The village had little in the way of amenities. There was a post office but no village shop. There had been one operated out of a hut in a garden but it had closed sometime around 1950. If you wanted cigarettes, tobacco, sweets, pop or paraffin oil – very important until people acquired electric cookers – you went to Lottie’s or, as she was known more formally, Mrs (Charlotte) Williams. She operated this modest business out of her house. So for the most part you did your shopping in Warwick and Leamington, and this again underlined the importance of the bus service. Likewise there was no pub. There was, however, a working man’s club, which functioned very much as a pub but without the latter’s modest comforts.On the other hand, and in contrast to this absence of amenities, there was a blacksmith’s. Located opposite the school it was an attraction for the children. They would stand in the open doorway on their way home from school and see the blacksmith tending the forge, sparks coming from the furnace, hammering out horseshoes or, if you were lucky, seeing a horse shod. But horses were rapidly being replaced by tractors, and the blacksmith was disappearing with them. The local blacksmith tried to fight change by branching out into replacing the springs of cars, but it was a losing battle and by 1950 it was no more.
The air of a farming village
Despite the agricultural mechanisation and the fact that so many of the villagers earned their livelihood elsewhere, Hampton on the Hill still had the air of a farming village. Cows would be driven along the roads to pasture leaving the occasional cow pat on the road. You could still see carts pulled by horses moving along the roads, carts loaded with cow muck to be spread on the fields. Farm workers were a clearly recognisable social grouping in the village since the occupations of everyone else were so diverse: laundry worker, machinist, clerk in the county offices, assembly line worker, and so on.
Another reminder of the agricultural character of the village, even while it was dwindling, was the fact that the fox hunt would also meet occasionally at the village prior to forays into the surrounding farm land: the unspeakable in pursuit of the uneatable as sceptics and animal lovers would describe it. The hunt was a major feature in the lives of some local farmers and certainly of the landowners.
No street lights
In the immediate postwar period, there was no electricity, no street lights. People used paraffin lamps as a source of illumination. Electricity probably arrived just shortly after the war and street lights in the early ’50s. Running water did not arrive till sometime in the mid-’50s; until then my father brought it by bucket from the pump in the backyard of a neighbour. Water for baths – and they were of necessity quite infrequent – came from a tank or water butt outside that collected rainwater off the roof of the house. It then had to be heated on the paraffin stove; quite primitive, in other words. Needless to say, mains sewage did not exist and even as late as the mid-’60s people used buckets and disposed of the contents by digging them into the garden – how the vegetables must have loved it!

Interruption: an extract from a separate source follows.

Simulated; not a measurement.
{"formula": "LiNpZrSe4", "space_group": "Imma", "property": "relaxed structure and formation energy", "method": {"name": "r²SCAN+rVV10", "program": "dft", "known_error": "On compounds of Pa to Cm in our tests, with or without rVV10, it missed over 50 measured formation enthalpies by 0.07 to 0.08 eV per atom and 147 volumes by 2.2% on average."}, "notes": ["A learned potential took the relaxation's first steps, and DFT finished it. No distortion of lower symmetry was looked for, except any that an order of spins or orbitals brings, so the crystal may be unstable against one.", "The values with spin–orbit coupling rest on a further run, with no atom moved and the spins started along c. All the others leave it out. With Pa to Cm we haven't tested the coupling's effect on the formation energy against measurement, and it can differ much between functionals and between programs.", "The hull is built from a list of measured and predicted phases of these elements, in the same method. Most of those were relaxed by a learned potential and then loosely by DFT, which in a few left the potential's cell as it was.", "In our tests the cohesive energies of 22 transition metals missed by 0.4 eV per atom on average, and a compound carries its elements' errors in proportion.", "In our tests the cohesive energies of Th to Cm missed by up to 1 eV per atom.", "A label such as Se1 counts that element's sites, in the structure's order.", "The formation energy is relative to bcc Li, α-Np, ω-Zr (lower in r²SCAN+rVV10 than its usual form) and trigonal Se.", "Our list of phases has no other structure of this formula, so none was compared.", "A partly filled 5f shell has several states in r²SCAN, and a calculation can end in one that is up to 0.1 eV per atom above the lowest, with another gap and another ranking of the magnetic orders.", "The moments on neptunium are the spins alone, without the orbital moment, which opposes the spin and is usually as large or larger. The real moments on neptunium, and their order, may be quite different, or they may vanish.", "Neptunium has no stable isotope, so this crystal is radioactive.", "r²SCAN+rVV10 can give a metal moments that are too large, or that the real one lacks, and can choose the wrong order."], "caution": "Some of these results are doubtful; see the notes after them.", "values": {"formation_energy_eV_per_atom": -1.63, "energy_above_hull_meV_per_atom": 39, "cohesive_energy_eV_per_atom": 4.96, "band_gap_eV": 0.0, "states_at_fermi_level_per_eV_per_atom": 0.08, "unenhanced_sommerfeld_coefficient_mJ_per_K2_per_mol_of_atoms": 0.19, "density_g_per_cm3": 5.76, "volume_Å3_per_atom": 26.8, "magnetic_order": "ferromagnetic", "kind_of_order_is_decided_in_this_method": false, "net_moment_μB_per_formula_unit": 4.0, "formation_energy_with_spin_orbit_eV_per_atom": -1.605, "band_gap_with_spin_orbit_eV": 0.0, "states_at_fermi_level_with_spin_orbit_per_eV_per_atom": 0.13, "dimensions_of_bonding": 3, "is_polar": false, "nearest_neighbours_Å": {"Li–Se": 2.54, "Zr–Se": 2.68, "Np–Se": 2.89}, "neighbours": {"Li": "4 Se (2 at 2.54 and 2 at 2.66 Å) [LiSe₄ tetrahedron, angles 99 to 119°]", "Np": "6 Se (4 at 2.89 and 2 at 2.91 Å) [NpSe₆ octahedron, angles 84 to 96°]", "Zr": "6 Se (2 at 2.68 and 4 at 2.72 Å) [ZrSe₆ octahedron]", "Se1": "1 Li at 2.66 Å, 2 Zr at 2.72 Å and 1 Np at 2.91 Å", "Se2": "1 Li at 2.54 Å, 1 Zr at 2.68 Å and 2 Np at 2.89 Å"}, "shortest_distances_of_other_pairs_Å": {"Zr–Zr": 3.92}, "lowest_mixture_of_other_formulas": [{"formula": "Li2ZrSe3", "space_group": "C2/m", "share_of_atoms": 0.429, "formation_energy_eV_per_atom": -1.54, "structure_is_by_analogy": true}, {"formula": "Np2Se3", "space_group": "I-42d", "share_of_atoms": 0.357, "formation_energy_eV_per_atom": -1.882, "structure_is_from": "the Materials Project"}, {"formula": "ZrSe2", "space_group": "P-3m1", "share_of_atoms": 0.214, "formation_energy_eV_per_atom": -1.57, "structure_is_from": "the Materials Project"}], "energy_above_that_mixture_meV_per_atom": 39}, "structure": {"cell": {"a": 7.83, "b": 8.355, "c": 11.469}, "sites": [["Li", "4e", 0, 0.25, 0.6284], ["Np", "4a", 0, 0, 0], ["Zr", "4c", 0.25, 0.25, 0.25], ["Se", "8h", 0, 0.0237, 0.2531], ["Se", "8i", 0.2536, 0.25, 0.016]], "relaxed_in": "r²SCAN+rVV10", "before_relaxation": {"source": "a calculated one from the Alexandria database", "space_group": "Imma", "cell": {"a": 7.853, "b": 8.364, "c": 11.405}, "sites": [["Li", "4e", 0, 0.25, 0.6318], ["Np", "4a", 0, 0, 0], ["Zr", "4c", 0.25, 0.25, 0.25], ["Se", "8h", 0, 0.0214, 0.2515], ["Se", "8i", 0.2478, 0.25, 0.0117]]}}, "notes_on_the_results": {"notes": ["The states at the Fermi level are averaged over about 0.1 eV. Its bands overlap so little that this average may be what gives it most of them, so they and the Sommerfeld coefficient are only rough.", "Through its 4 Se, Li shares corners with 6 Np and 6 Zr. Through its 6 Se, Np shares edges with 2 Np and 4 Zr, and corners with 6 Li. Through its 6 Se, Zr shares edges with 4 Np and 2 Zr, and corners with 6 Li.", "The magnetic order is undecided, since the lowest states are too close to rank with confidence.", "Any gap is under 0.05 eV, as the valence and conduction bands touch or nearly do. r²SCAN puts the filled 5f levels of neptunium too high and the empty ones too low, which can close a gap, and then makes its magnetic order unreliable.", "With spin–orbit coupling it has no gap, as the valence and conduction bands, of both spins together, overlap by at least 0.04 eV. Without it there is none, as they overlap by at least 0.02 eV. The two overlaps come from different k-points, so a change in them needn't all be the coupling's.", "Its bands, in r²SCAN+rVV10, touch or overlap only slightly, and that functional can close a real gap."]}, "run_times": {"relaxation_and_ground_state": ["The learned potential PET-OMat, first guess at the structure, which DFT may not use (14 atoms): 9 s on 4 vCPUs (Intel Xeon).", "r²SCAN+rVV10 single point (14 atoms, 3×3×3 k-mesh, spin-polarised): 3.9 min on 4 vCPUs (Intel Xeon).", "r²SCAN+rVV10 single point, 10 runs (spin-polarised): from 39 s (14 atoms, 128 k-points, light settings) to 13 min (28 atoms, 144 k-points) on 16 vCPUs (Intel Xeon), summing to 25 min.", "r²SCAN+rVV10 relaxation (14 atoms, 5×5×5 k-mesh, spin-polarised, 6 steps): 2.9 min on 16 vCPUs (Intel Xeon).", "r²SCAN+rVV10 single point with band energies, 3 runs (14 atoms, 288 k-points, spin-polarised): from 2.5 min (bands at 21 k-points) to 3.5 min (bands at 25 k-points) on 16 vCPUs (Intel Xeon), summing to 8.6 min.", "r²SCAN+rVV10 single point with density of states (14 atoms, 4×4×4 k-mesh, 8×8×8 k-mesh for the density of states, spin-polarised): 99 s on 16 vCPUs (Intel Xeon).", "r²SCAN+rVV10+SOC single point with density of states (14 atoms, 4×4×4 k-mesh, 8×8×8 k-mesh for the density of states): 14 min on 16 vCPUs (Intel Xeon).", "r²SCAN+rVV10+SOC single point with band energies (14 atoms, 4×4×4 k-mesh, bands at 15 k-points): 7.3 min on 16 vCPUs (Intel Xeon).", "Together these used 16 vCPU-hours."]}}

The roads were largely gravel on tar. Most people had a bike and used it. There were still few cars on the roads so one never felt threatened. A lovely surprise in the spring or early summer, cycling home from school in Warwick in the 1950s, would be to come across the road menders putting down a new layer of gravel, complete with a literally steam-driven steam roller: ‘lovely’ because of the smell of the warm tar, though perhaps not so lovely for those who had to work with it.